- _Task to carry out_: Provide the material again, with every line intact and exact.

- _Stored data_:
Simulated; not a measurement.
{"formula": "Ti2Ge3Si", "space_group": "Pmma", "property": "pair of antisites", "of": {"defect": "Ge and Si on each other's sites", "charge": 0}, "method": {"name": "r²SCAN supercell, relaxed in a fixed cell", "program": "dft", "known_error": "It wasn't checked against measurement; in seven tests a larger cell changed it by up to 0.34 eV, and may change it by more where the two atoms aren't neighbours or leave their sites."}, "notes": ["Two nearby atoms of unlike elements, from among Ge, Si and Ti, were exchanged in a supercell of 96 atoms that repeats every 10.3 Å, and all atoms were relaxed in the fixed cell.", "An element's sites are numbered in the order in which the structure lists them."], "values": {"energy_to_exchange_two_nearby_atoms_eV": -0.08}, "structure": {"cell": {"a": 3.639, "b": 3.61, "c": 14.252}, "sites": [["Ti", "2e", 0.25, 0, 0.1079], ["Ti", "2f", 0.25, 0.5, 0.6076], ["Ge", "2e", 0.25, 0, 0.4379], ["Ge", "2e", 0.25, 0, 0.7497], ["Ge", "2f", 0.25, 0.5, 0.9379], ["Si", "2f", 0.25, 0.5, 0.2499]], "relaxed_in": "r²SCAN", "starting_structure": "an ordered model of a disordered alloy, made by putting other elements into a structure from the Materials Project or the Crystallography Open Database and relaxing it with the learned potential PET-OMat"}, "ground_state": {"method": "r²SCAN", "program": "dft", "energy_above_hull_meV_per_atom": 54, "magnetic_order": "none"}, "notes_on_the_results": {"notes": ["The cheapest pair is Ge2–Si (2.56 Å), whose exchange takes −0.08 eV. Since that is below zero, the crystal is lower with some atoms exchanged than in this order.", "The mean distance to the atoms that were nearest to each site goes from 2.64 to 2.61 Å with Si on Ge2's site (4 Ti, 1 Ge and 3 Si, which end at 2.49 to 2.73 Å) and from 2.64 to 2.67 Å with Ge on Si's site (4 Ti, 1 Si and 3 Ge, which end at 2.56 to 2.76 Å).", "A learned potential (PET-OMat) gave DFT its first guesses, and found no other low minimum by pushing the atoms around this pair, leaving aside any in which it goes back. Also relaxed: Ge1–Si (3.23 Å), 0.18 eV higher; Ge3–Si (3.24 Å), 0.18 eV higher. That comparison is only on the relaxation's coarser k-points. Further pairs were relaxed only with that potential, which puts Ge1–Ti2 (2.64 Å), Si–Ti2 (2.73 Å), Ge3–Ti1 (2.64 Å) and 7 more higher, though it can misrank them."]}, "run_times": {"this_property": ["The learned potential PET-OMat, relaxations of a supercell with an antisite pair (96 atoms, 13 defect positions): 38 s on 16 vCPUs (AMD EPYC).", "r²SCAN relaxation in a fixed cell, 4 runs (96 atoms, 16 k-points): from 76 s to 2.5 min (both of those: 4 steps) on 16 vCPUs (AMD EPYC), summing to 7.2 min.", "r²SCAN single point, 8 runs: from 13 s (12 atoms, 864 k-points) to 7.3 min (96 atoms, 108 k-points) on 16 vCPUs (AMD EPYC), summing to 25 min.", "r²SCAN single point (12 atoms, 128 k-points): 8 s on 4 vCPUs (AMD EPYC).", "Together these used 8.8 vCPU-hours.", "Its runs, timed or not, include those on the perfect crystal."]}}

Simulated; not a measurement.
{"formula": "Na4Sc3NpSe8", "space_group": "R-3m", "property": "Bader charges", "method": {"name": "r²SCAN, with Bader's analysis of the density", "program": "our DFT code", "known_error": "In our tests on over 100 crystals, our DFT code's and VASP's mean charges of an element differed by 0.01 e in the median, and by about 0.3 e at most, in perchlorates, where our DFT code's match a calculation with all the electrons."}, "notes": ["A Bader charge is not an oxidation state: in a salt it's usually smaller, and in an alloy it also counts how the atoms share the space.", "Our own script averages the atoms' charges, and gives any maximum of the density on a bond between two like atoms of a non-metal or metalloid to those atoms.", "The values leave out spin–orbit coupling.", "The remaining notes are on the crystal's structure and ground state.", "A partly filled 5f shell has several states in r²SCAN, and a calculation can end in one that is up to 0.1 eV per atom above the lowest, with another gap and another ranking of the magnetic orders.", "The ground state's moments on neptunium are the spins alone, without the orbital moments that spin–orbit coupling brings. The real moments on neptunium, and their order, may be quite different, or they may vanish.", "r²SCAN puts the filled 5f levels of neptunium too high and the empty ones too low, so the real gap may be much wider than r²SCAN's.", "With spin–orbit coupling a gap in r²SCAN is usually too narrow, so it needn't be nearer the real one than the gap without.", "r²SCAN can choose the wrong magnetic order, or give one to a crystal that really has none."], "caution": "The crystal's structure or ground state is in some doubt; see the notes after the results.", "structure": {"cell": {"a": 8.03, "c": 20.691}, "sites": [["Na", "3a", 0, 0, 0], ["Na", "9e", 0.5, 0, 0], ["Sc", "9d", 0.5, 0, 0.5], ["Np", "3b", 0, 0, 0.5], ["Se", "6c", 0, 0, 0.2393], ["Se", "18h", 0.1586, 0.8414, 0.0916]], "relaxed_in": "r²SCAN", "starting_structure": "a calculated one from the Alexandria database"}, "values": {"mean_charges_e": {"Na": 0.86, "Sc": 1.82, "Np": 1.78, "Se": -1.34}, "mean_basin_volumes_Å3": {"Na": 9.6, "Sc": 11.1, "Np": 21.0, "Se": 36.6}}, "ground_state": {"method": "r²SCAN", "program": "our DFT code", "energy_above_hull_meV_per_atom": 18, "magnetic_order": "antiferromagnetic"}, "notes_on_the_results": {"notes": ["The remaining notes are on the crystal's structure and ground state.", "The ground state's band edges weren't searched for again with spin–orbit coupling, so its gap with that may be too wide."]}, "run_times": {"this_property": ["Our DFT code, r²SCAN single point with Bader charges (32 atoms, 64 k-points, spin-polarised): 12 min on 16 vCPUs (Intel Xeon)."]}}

- _Response to the exercise_:
Simulated; not a measurement.
{"formula": "Ti2Ge3Si", "space_group": "Pmma", "property": "pair of antisites", "of": {"defect": "Ge and Si on each other's sites", "charge": 0}, "method": {"name": "r²SCAN supercell, relaxed in a fixed cell", "program": "dft", "known_error": "It wasn't checked against measurement; in seven tests a larger cell changed it by up to 0.34 eV, and may change it by more where the two atoms aren't neighbours or leave their sites."}, "notes": ["Two nearby atoms of unlike elements, from among Ge, Si and Ti, were exchanged in a supercell of 96 atoms that repeats every 10.3 Å, and all atoms were relaxed in the fixed cell.", "An element's sites are numbered in the order in which the structure lists them."], "values": {"energy_to_exchange_two_nearby_atoms_eV": -0.08}, "structure": {"cell": {"a": 3.639, "b": 3.61, "c": 14.252}, "sites": [["Ti", "2e", 0.25, 0, 0.1079], ["Ti", "2f", 0.25, 0.5, 0.6076], ["Ge", "2e", 0.25, 0, 0.4379], ["Ge", "2e", 0.25, 0, 0.7497], ["Ge", "2f", 0.25, 0.5, 0.9379], ["Si", "2f", 0.25, 0.5, 0.2499]], "relaxed_in": "r²SCAN", "starting_structure": "an ordered model of a disordered alloy, made by putting other elements into a structure from the Materials Project or the Crystallography Open Database and relaxing it with the learned potential PET-OMat"}, "ground_state": {"method": "r²SCAN", "program": "dft", "energy_above_hull_meV_per_atom": 54, "magnetic_order": "none"}, "notes_on_the_results": {"notes": ["The cheapest pair is Ge2–Si (2.56 Å), whose exchange takes −0.08 eV. Since that is below zero, the crystal is lower with some atoms exchanged than in this order.", "The mean distance to the atoms that were nearest to each site goes from 2.64 to 2.61 Å with Si on Ge2's site (4 Ti, 1 Ge and 3 Si, which end at 2.49 to 2.73 Å) and from 2.64 to 2.67 Å with Ge on Si's site (4 Ti, 1 Si and 3 Ge, which end at 2.56 to 2.76 Å).", "A learned potential (PET-OMat) gave DFT its first guesses, and found no other low minimum by pushing the atoms around this pair, leaving aside any in which it goes back. Also relaxed: Ge1–Si (3.23 Å), 0.18 eV higher; Ge3–Si (3.24 Å), 0.18 eV higher. That comparison is only on the relaxation's coarser k-points. Further pairs were relaxed only with that potential, which puts Ge1–Ti2 (2.64 Å), Si–Ti2 (2.73 Å), Ge3–Ti1 (2.64 Å) and 7 more higher, though it can misrank them."]}, "run_times": {"this_property": ["The learned potential PET-OMat, relaxations of a supercell with an antisite pair (96 atoms, 13 defect positions): 38 s on 16 vCPUs (AMD EPYC).", "r²SCAN relaxation in a fixed cell, 4 runs (96 atoms, 16 k-points): from 76 s to 2.5 min (both of those: 4 steps) on 16 vCPUs (AMD EPYC), summing to 7.2 min.", "r²SCAN single point, 8 runs: from 13 s (12 atoms, 864 k-points) to 7.3 min (96 atoms, 108 k-points) on 16 vCPUs (AMD EPYC), summing to 25 min.", "r²SCAN single point (12 atoms, 128 k-points): 8 s on 4 vCPUs (AMD EPYC).", "Together these used 8.8 vCPU-hours.", "Its runs, timed or not, include those on the perfect crystal."]}}

Simulated; not a measurement.
{"formula": "Na4Sc3NpSe8", "space_group": "R-3m", "property": "Bader charges", "method": {"name": "r²SCAN, with Bader's analysis of the density", "program": "our DFT code", "known_error": "In our tests on over 100 crystals, our DFT code's and VASP's mean charges of an element differed by 0.01 e in the median, and by about 0.3 e at most, in perchlorates, where our DFT code's match a calculation with all the electrons."}, "notes": ["A Bader charge is not an oxidation state: in a salt it's usually smaller, and in an alloy it also counts how the atoms share the space.", "Our own script averages the atoms' charges, and gives any maximum of the density on a bond between two like atoms of a non-metal or metalloid to those atoms.", "The values leave out spin–orbit coupling.", "The remaining notes are on the crystal's structure and ground state.", "A partly filled 5f shell has several states in r²SCAN, and a calculation can end in one that is up to 0.1 eV per atom above the lowest, with another gap and another ranking of the magnetic orders.", "The ground state's moments on neptunium are the spins alone, without the orbital moments that spin–orbit coupling brings. The real moments on neptunium, and their order, may be quite different, or they may vanish.", "r²SCAN puts the filled 5f levels of neptunium too high and the empty ones too low, so the real gap may be much wider than r²SCAN's.", "With spin–orbit coupling a gap in r²SCAN is usually too narrow, so it needn't be nearer the real one than the gap without.", "r²SCAN can choose the wrong magnetic order, or give one to a crystal that really has none."], "caution": "The crystal's structure or ground state is in some doubt; see the notes after the results.", "structure": {"cell": {"a": 8.03, "c": 20.691}, "sites": [["Na", "3a", 0, 0, 0], ["Na", "9e", 0.5, 0, 0], ["Sc", "9d", 0.5, 0, 0.5], ["Np", "3b", 0, 0, 0.5], ["Se", "6c", 0, 0, 0.2393], ["Se", "18h", 0.1586, 0.8414, 0.0916]], "relaxed_in": "r²SCAN", "starting_structure": "a calculated one from the Alexandria database"}, "values": {"mean_charges_e": {"Na": 0.86, "Sc": 1.82, "Np": 1.78, "Se": -1.34}, "mean_basin_volumes_Å3": {"Na": 9.6, "Sc": 11.1, "Np": 21.0, "Se": 36.6}}, "ground_state": {"method": "r²SCAN", "program": "our DFT code", "energy_above_hull_meV_per_atom": 18, "magnetic_order": "antiferromagnetic"}, "notes_on_the_results": {"notes": ["The remaining notes are on the crystal's structure and ground state.", "The ground state's band edges weren't searched for again with spin–orbit coupling, so its gap with that may be too wide."]}, "run_times": {"this_property": ["Our DFT code, r²SCAN single point with Bader charges (32 atoms, 64 k-points, spin-polarised): 12 min on 16 vCPUs (Intel Xeon)."]}}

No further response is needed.